My son has a lot of homework to do every day, but I don’t think he has learned a lot from school, Liu said. I hope he can actually pick up some useful knowledge or skills rather than only learn how to pass tests.
The flood of investors reflects how China’s rise has catapulted tens of millions of families into the middle class. But at the same time, it shows how these families are increasingly becoming restless as cities remain choked by smog, home prices multiply and schools impose ever-greater pressure on children.
They also feel insecure about being able to protect their property and savings.
Their money goes toward government bonds, businesses, mountain ski resorts, new schools and real estate projects, including a Trump-branded tower in New Jersey built by the Kushner Companies, once run by Jared Kushner, now a White House senior adviser.
But the industry is murky, loosely regulated and sometimes fraud-ridden — in the U.S., federal regulators have linked the EB-5 visa program to fraud cases involving more than $1 billion in investment in the last four years.
The EB-5 program and many others like it market heavily in China.
China’s “golden visa” investors are part of a wave characterized not by poverty, persecution or war, but by people with steady jobs and homes who are pursuing happiness that’s eluded them in their homeland.
Key to their spending power is China’s real estate boom. Real estate prices in China’s largest cities have more than tripled in the last decade, with prices in Beijing rising by an average of 25 percent a year during that time. Since late 2015 alone, Beijing’s home prices have jumped 63 percent, making a 1,300 square-foot (120 square-meter) apartment worth more than $1 million.

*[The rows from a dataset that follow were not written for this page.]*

Estimates, from a fitted model

Table. ML-estimated melting temperature [K].
Ba0.7Sr0.3F2 is 1600
K4GeTe3 is 960
Br17Nb3Te3 is 610
Li10Sn3 is 1100
In2Ti [P63/mmc] is 1300
Ru0.11S0.89O2 is 480
K2CdSnS4 is 1100
Ag3La2Sn20Yb9 is 1200
Tb26Fe8Sb9 is 1500
NdScSe3 [Pnma] is 1700
Gd2O2Pd3 is 1800
CeSi2Ti2 is 2000
B6Zr is 2600
Ag3I6Pr is 780
stibine [Pnma] is 240
Sc2Cu is 1200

A family that gained ownership of an ordinary apartment more than a decade ago can now sell it for the price of a “golden visa.” And as their dissatisfaction with China’s problems grows, more families are choosing to do so.
The market leader is the United States’ EB-5 program, which gives green cards to anyone who invests $500,000 in a business that creates or saves at least 10 jobs. But Portugal has drawn $1.7 billion over four years from Chinese investors willing to buy property to support its faltering real estate market. Spain and Greece offer similar programs.
Chinese have bought the most visas in all three countries.
The EB-5 program has been heavily criticized by government watchdogs and targeted by lawmakers of both parties in Congress, who say it promotes fraud and helps developers building megaprojects more than struggling communities.
Defenders of EB-5 say it creates jobs and provides vital funding for projects across the United States, from massive developments in New York to hotels, restaurants and small businesses in the Midwest and on the West Coast.
Nicole Meyer, Kushner’s sister, appeared this month at events in Beijing and Shanghai to promote One Journal Square, a New Jersey tower project planned by the Kushner family that would be partially funded through EB-5 investment.
The presentation included a photo of Trump and vague promises that the project had “government support” and was “founded by celebrity developers.”
The company later apologized for any implication that her brother was supporting the project, and Meyer pulled out of a scheduled presentation in China this past weekend.
The White House said Kushner would follow conflict of interest policies and that Trump and Congress would review “all the various visa programs” in due course.
Many Chinese are well aware of the risks involved, but invest anyway.
Du Juan attended a seminar in Beijing held by an investment group pitching ski resorts and other projects. Her primary focus is getting her 10-year-old daughter enrolled soon in an American school.
I don’t worry about the $500,000, but I worry about the loss of time, Du said. I am afraid that we’ll be unable to get the visa when we need it.
Consulting firms in China’s biggest cities hawk investor visa programs in weekly sessions at hotels and on social media. The market leader is the United States, as urban Chinese are widely familiar with American schools and culture.